Published on March 11, 2008
by Michael Schrimpf

File Under: Taxpayer Financing

A CQ Weekly article this week examines what the likelihood of two presidential nominees who support government-financed elections means for efforts to "revive" the largely defunct presidential taxpayer financing system.

According to its advocates, the "problem" with the current system - laid out in the CQ piece, as well as, a recent editorial and op-ed in the Washington Post - is that the spending limits are too low.  In essence, even proponents of campaign finance regulation admit that spending limits are de facto speech limits.

So, as alluded to by Bob Bauer, public-financing advocates are forced to argue that campaigns need the government payouts to guard against corruption and the appearance of corruption.  But Bauer also notes that asking citizens to subsidize knavish politicians is an all but impossible task.  Instead, Bauer suggests putting forward "a message of participation, to a picture drawn of a politics in which theirs is the leading part."

Abandoning the "corruption" argument - if only for debate on reforming presidential public financing system - would be a major departure for campaign finance regulation advocates and is unlikely to happen. 

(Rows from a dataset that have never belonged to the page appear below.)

Simulation summary

At the r2SCAN level, Cu15GeZn4 in P4/mmm shows a DOS(E_F) of 0.29 per eV per atom.

At the r2SCAN level, Ba3Au4 in R-3 shows a DOS(E_F) of 0.62 per eV per atom.

At the r2SCAN level, In2PtRh3Y2 in P3m1 shows a DOS(E_F) of 0.52 per eV per atom.

According to r2SCAN, Ni4Pt4Cu5 in I4/m has a DOS(E_F) of 0.73 per eV per atom.

At the r2SCAN level, Ni4Al11 in P-1 shows a DOS(E_F) of 0.30 per eV per atom.

According to r2SCAN, AlBaSi in P6_3/mmc has a DOS(E_F) of 0.46 per eV per atom.

At the r2SCAN+U level, Sr3Mn2AlO9 in P-3m1 shows a DOS(E_F) of 0.29 per eV per atom.

At the r2SCAN level, GaRu4ScZr2 in R-3m shows a DOS(E_F) of 0.48 per eV per atom.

The pro-regulation community has consistently cried "corruption" more often than the boy who cried wolf in their efforts to pass FECA, BCRA, HLOGA, and every piece of legislation in between.  Crying corruption is the "reformers" tried and true m.o. and downplaying it now could signal a shift that "battling corruption" is either a need that is overstated or is best combated through pro-speech means.

But should either Obama or McCain be elected, the proponents of the presidential public-financing system will still find themselves in a most-difficult-to-navigate quandary. 

This election looks to be the first in which the candidates completely abandon the presidential financing system.  So, any calls to "reform" the system to battle corruption imply that the administration sitting in Jan. '09 is in danger of being corrupted by the money they just finished raising.

Of course, no one really thinks that McCain or Obama become any less trustworthy if, and when, they officially tap out of the presidential financing system.  Moreover, as the state of the current system suggests, spending limits are arbitrary and government should have no role in deciding when citizens have heard enough.  

So we are left with little compelling justification for the type of public financing - a block grant - found in the general election and just one remaining justification for the type of government-financing in the primaries - subsidizing speech so as to amplify the voice of small donors.  But to be speech-friendly the subsidy program would have to erase spending limits and thus would be unattractive to most advocates of campaign finance regulation.

Fortunately, thanks to the power of the internet and online tools like ActBlue, candidates like Barack Obama have shown the power of low dollar fundraising.  In fact, ironically, it is the low dollar donors that will likely compel Obama to opt out of the presidential financing system.